The Doctrine of Legitimate Expectation I

An aggrieved person is entitled to judicial review if he can show that a decision of the public authority deprives him of some benefit or advantage which in the past he had been permitted to enjoy and which he legitimately expected to be permitted to continue to enjoy until he was given reasons for withdrawal and the opportunity to comment on such reasons [(1992) 4 SCC 477]. The mere legitimate expectation of a citizen may not by itself be a distinct enforceable right but failure to consider and give due weight to it may render the decision arbitrary, and this is how the requirement of due consideration of a legitimate expectation forms part of the principle of non-arbitrariness, a necessary concomitant of the rule of law [(1993) 1 SCC 71]. A legitimate expectation is not the same thing as anticipation, though. It is distinct and different from a desire and hope. A legitimacy of expectation can be inferred only if it is founded on the sanction of law or custom or an established procedure followed in regular and natural sequence [(1999) 3 SCC 499].

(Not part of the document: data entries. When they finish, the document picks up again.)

crystal & symmetry & case & measured & theory & result \\
\hline
Ge1 O5 Zn3 & P2_1 & no spin & - & r²SCAN & mass density 4.97 g/cm^3; cohesive energy (E_coh) 4.18 eV atom⁻¹ \\
NbMn4P5 & P-6m2 & - & - & r²SCAN & mass density 5.32 g/cm^3; decomposition energy ΔEd (compound minus competing phases) -4 meV per atom; cohesive energy (E_coh) 4.30 eV atom⁻¹; N(EF) 0.36 per eV per atom \\
Al2 Mn1 Se5 V1 & Pm & - & - & r²SCAN & mass density 4.43 g/cm^3; decomposition energy ΔEd (compound minus competing phases) 27 meV per atom; cohesive energy (E_coh) 4.08 eV atom⁻¹ \\
Mg2SnMoSe6 & P1 & - & - & r2SCAN+rVV10 & mass density 5.20 g/cm^3; decomposition energy ΔEd (compound minus competing phases) 54 meV per atom; cohesive energy (E_coh) 3.83 eV atom⁻¹; N(EF) 0.02 per eV per atom \\
Cr2SiBi & P-1 & - & - & r2SCAN+rVV10 & mass density 7.65 g/cm^3; decomposition energy ΔEd (compound minus competing phases) 89 meV per atom; cohesive energy (E_coh) 3.79 eV atom⁻¹; N(EF) 0.44 per eV per atom \\
fluorite-type SrBr2 & - & - & SrBr2 (tetragonal, P4/n): density 4.216 g/cm³ (298 K) & SCAN & mass density 4.13 g/cm^3 \\
In1 O1 & I4/mmm & - & - & r2SCAN+rVV10 & mass density 6.03 g/cm^3; cohesive energy (E_coh) 4.32 eV atom⁻¹ \\
F6 N1 O5 P1 Zr2 & I4_1md & - & - & r²SCAN & mass density 2.06 g/cm^3; decomposition energy ΔEd (compound minus competing phases) 144 meV per atom; cohesive energy (E_coh) 5.46 eV atom⁻¹ \\
Fe3 Ti4 Zn5 & P-6m2 & - & - & r²SCAN & mass density 6.70 g/cm^3; decomposition energy ΔEd (compound minus competing phases) 27 meV per atom; cohesive energy (E_coh) 3.58 eV atom⁻¹; N(EF) 0.54 per eV per atom \\
Bi2 Fe1 O5 & P2_1 & - & - & r2SCAN+U & mass density 8.00 g/cm^3; decomposition energy ΔEd (compound minus competing phases) 93 meV per atom \\
Cl6 Hg1 Re1 & R-3 & - & - & r2SCAN+rVV10 & mass density 5.33 g/cm^3; decomposition energy ΔEd (compound minus competing phases) 33 meV per atom; cohesive energy (E_coh) 2.94 eV atom⁻¹ \\
Ge1 In2 Ni1 O6 & P2_1/c & - & - & r2SCAN+U & mass density 7.24 g/cm^3; decomposition energy ΔEd (compound minus competing phases) 51 meV per atom \\
CaMnTiN3 & C2/m & - & - & r2SCAN+rVV10 & mass density 4.47 g/cm^3; decomposition energy ΔEd (compound minus competing phases) -12 meV per atom; cohesive energy (E_coh) 5.53 eV atom⁻¹ \\
Mn3 S4 & P-1 & - & - & r2SCAN+rVV10 & mass density 3.88 g/cm^3; cohesive energy (E_coh) 4.21 eV atom⁻¹; N(EF) 0.058 per eV per atom \\
CsZr2F9 & I4/mcm & - & - & r2SCAN+rVV10 & mass density 3.82 g/cm^3; cohesive energy (E_coh) 5.64 eV atom⁻¹ \\
Cs2 Hg3 Sn2 & I2_13 & - & - & r²SCAN & mass density 6.10 g/cm^3; decomposition energy ΔEd (compound minus competing phases) 55 meV per atom; cohesive energy (E_coh) 1.56 eV atom⁻¹ \\
CuFeRh2O5 & P-6m2 & - & - & r2SCAN+U & mass density 6.63 g/cm^3 \\
Cr1 Mn3 Mo1 Sc1 & P6_3mc & no spin & - & r²SCAN & mass density 7.61 g/cm^3; cohesive energy (E_coh) 3.54 eV atom⁻¹; N(EF) 1.226 per eV per atom \\
Co8 Ga1 Mn8 Ti15 & I4mm & - & - & r²SCAN & mass density 6.79 g/cm^3; decomposition energy ΔEd (compound minus competing phases) 31 meV per atom; cohesive energy (E_coh) 4.55 eV atom⁻¹; N(EF) 0.46 per eV per atom \\
Ge1 O2 Si2 & P4_2/mnm & - & - & r²SCAN & mass density 2.97 g/cm^3; decomposition energy ΔEd (compound minus competing phases) 286 meV per atom; cohesive energy (E_coh) 5.31 eV atom⁻¹ \\
F1 Ta1 & P-1 & - & - & r²SCAN & mass density 10.55 g/cm^3; decomposition energy ΔEd (compound minus competing phases) 48 meV per atom; cohesive energy (E_coh) 6.46 eV atom⁻¹; N(EF) 0.46 per eV per atom \\
Nb2 O5 Sr1 & P2/m & no spin & - & r²SCAN & mass density 5.54 g/cm^3; cohesive energy (E_coh) 6.61 eV atom⁻¹; N(EF) 0.137 per eV per atom \\
YFe2AlC & Cmcm & no spin & - & r²SCAN & mass density 5.77 g/cm^3; cohesive energy (E_coh) 5.03 eV atom⁻¹; N(EF) 0.545 per eV per atom \\
Fe4AlGeO8 & P21 & - & - & r²SCAN & mass density 5.20 g/cm^3; cohesive energy (E_coh) 5.35 eV atom⁻¹ \\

Recently, in P. Suseela v. University Grants Commission, (2015) 8 SCC 129 Hon’ble Justice R.F. Nariman laid down, “a legitimate expectation must always yield to the larger public interest”. It is perhaps surprising, when Courts have considered the issue of whether a public authority may lawfully resile from a legitimate expectation that consideration has either been brief or has been an obiter. The ‘must always’ observation is an instance of stretching it too far. In borrowed words, “the law has long recognized differences between procedural and substantive legitimate expectations; though the question of when a public authority may resile from a procedural legitimate expectation on grounds of public interest factors has not attracted a great deal of attention, the issue of when a public authority is entitled to resile from a substantive legitimate expectation is more controversial”.